Below is some data. Retype exactly the lines starting at the one with "Sc<sub>10</sub>Ge<sub>3</sub>Sb<sub>3</sub> in P-62m, hexagonal" and ending at the one with "Within DFT (r2SCAN), CuNi<sub>2</sub>Si<sub>4</sub>".
══ Dataset extract ══
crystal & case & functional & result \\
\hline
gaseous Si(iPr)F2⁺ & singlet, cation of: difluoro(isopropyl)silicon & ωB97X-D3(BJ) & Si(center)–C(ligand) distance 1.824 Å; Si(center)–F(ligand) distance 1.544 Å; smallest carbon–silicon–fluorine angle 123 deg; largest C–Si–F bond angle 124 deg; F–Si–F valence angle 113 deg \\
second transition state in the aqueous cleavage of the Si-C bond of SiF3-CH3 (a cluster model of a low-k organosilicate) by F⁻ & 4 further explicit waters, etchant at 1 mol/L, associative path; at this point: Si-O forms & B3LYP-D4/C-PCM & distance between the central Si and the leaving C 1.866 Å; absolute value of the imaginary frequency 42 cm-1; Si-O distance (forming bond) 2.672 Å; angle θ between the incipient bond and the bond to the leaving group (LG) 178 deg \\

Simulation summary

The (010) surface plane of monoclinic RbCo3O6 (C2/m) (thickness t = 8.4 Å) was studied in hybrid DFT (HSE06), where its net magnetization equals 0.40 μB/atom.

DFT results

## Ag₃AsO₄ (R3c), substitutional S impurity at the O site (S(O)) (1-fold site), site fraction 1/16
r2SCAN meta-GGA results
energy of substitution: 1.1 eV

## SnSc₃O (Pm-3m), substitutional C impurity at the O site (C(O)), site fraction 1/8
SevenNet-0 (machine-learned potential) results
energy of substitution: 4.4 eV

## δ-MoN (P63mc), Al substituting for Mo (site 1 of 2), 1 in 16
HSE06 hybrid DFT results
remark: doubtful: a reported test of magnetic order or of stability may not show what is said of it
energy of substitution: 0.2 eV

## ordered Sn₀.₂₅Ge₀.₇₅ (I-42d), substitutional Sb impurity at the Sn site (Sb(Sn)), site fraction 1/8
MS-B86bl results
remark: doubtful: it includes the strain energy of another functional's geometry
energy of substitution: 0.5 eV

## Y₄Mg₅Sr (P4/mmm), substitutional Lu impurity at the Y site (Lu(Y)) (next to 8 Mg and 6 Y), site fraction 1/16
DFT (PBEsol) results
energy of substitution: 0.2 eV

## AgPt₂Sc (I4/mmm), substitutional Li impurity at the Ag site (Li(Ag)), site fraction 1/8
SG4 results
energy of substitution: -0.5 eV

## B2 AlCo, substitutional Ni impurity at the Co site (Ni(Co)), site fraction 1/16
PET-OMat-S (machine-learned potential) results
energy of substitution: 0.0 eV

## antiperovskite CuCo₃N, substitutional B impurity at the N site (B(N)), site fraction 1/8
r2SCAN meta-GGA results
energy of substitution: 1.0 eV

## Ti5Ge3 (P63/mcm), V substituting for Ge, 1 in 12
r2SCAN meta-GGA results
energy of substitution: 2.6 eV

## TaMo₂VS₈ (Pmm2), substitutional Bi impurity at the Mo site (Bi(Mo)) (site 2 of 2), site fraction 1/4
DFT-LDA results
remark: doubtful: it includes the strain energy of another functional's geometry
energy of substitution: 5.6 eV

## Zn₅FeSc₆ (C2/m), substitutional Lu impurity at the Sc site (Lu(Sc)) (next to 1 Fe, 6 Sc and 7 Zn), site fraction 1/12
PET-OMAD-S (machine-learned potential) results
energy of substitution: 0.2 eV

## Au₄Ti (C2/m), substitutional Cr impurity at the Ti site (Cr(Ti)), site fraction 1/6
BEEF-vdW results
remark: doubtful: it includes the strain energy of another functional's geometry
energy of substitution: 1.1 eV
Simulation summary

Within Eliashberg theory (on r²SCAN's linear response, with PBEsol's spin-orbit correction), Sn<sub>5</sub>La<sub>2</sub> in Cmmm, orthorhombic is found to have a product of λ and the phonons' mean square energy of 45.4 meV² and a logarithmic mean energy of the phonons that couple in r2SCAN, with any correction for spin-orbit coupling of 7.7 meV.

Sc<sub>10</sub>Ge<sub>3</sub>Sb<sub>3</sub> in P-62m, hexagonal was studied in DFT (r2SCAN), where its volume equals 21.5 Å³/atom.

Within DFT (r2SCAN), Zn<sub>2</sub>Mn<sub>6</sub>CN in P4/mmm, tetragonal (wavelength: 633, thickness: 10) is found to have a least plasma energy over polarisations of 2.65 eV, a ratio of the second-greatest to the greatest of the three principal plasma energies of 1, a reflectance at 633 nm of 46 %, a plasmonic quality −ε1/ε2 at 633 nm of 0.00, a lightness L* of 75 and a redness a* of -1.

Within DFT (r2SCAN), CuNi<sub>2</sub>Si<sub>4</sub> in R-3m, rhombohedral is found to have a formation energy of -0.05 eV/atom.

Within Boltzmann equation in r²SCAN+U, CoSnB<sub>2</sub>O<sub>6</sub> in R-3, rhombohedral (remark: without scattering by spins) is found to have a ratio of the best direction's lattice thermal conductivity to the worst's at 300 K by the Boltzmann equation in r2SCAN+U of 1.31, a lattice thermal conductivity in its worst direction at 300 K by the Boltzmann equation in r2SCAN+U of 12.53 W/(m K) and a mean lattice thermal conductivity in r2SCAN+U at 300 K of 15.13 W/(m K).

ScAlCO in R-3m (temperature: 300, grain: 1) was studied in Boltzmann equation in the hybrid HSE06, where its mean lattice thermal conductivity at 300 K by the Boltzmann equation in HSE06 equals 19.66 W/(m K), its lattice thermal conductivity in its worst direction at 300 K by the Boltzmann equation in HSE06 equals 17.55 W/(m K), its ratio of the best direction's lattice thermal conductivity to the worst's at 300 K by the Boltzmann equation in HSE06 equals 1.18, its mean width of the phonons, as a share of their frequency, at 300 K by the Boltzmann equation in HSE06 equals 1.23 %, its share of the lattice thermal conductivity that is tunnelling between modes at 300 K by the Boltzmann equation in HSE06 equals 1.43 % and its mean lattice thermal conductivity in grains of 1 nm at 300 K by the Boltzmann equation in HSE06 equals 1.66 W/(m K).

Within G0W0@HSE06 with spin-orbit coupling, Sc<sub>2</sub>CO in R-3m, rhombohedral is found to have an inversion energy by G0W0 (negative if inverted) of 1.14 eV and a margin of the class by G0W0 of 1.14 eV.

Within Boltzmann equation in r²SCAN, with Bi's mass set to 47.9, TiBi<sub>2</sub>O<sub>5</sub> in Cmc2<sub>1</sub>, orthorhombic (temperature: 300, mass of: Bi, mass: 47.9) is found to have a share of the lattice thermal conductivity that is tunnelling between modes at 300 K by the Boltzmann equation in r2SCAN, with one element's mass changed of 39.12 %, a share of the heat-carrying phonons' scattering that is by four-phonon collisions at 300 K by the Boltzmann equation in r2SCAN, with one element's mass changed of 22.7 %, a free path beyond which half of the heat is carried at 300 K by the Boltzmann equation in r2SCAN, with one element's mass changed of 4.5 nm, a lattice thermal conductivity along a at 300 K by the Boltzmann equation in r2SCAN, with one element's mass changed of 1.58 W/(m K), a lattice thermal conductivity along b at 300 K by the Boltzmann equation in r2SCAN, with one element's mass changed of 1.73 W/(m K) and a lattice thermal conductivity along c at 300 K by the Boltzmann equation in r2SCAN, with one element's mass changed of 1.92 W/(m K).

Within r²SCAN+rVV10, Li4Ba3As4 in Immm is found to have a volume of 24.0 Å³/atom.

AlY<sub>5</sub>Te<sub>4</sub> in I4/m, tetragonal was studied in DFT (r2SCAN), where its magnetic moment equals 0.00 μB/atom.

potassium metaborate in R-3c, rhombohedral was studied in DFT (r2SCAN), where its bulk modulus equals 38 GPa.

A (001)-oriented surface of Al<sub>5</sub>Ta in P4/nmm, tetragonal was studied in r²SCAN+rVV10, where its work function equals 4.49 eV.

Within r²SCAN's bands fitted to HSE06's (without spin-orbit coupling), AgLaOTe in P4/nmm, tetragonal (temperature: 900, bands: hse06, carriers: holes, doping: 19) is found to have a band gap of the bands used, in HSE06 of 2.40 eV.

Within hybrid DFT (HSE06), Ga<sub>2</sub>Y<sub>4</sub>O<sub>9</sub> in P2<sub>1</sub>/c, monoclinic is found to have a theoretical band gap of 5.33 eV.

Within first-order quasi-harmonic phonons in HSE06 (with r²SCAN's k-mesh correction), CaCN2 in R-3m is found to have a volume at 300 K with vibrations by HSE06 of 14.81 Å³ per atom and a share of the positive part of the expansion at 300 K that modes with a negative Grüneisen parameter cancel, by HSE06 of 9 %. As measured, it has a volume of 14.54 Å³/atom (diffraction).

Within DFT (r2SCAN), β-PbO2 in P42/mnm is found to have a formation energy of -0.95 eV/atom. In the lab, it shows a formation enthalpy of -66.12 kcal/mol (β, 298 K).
═══
Worked solution:
Sc<sub>10</sub>Ge<sub>3</sub>Sb<sub>3</sub> in P-62m, hexagonal was studied in DFT (r2SCAN), where its volume equals 21.5 Å³/atom.

Within DFT (r2SCAN), Zn<sub>2</sub>Mn<sub>6</sub>CN in P4/mmm, tetragonal (wavelength: 633, thickness: 10) is found to have a least plasma energy over polarisations of 2.65 eV, a ratio of the second-greatest to the greatest of the three principal plasma energies of 1, a reflectance at 633 nm of 46 %, a plasmonic quality −ε1/ε2 at 633 nm of 0.00, a lightness L* of 75 and a redness a* of -1.

Within DFT (r2SCAN), CuNi<sub>2</sub>Si<sub>4</sub> in R-3m, rhombohedral is found to have a formation energy of -0.05 eV/atom.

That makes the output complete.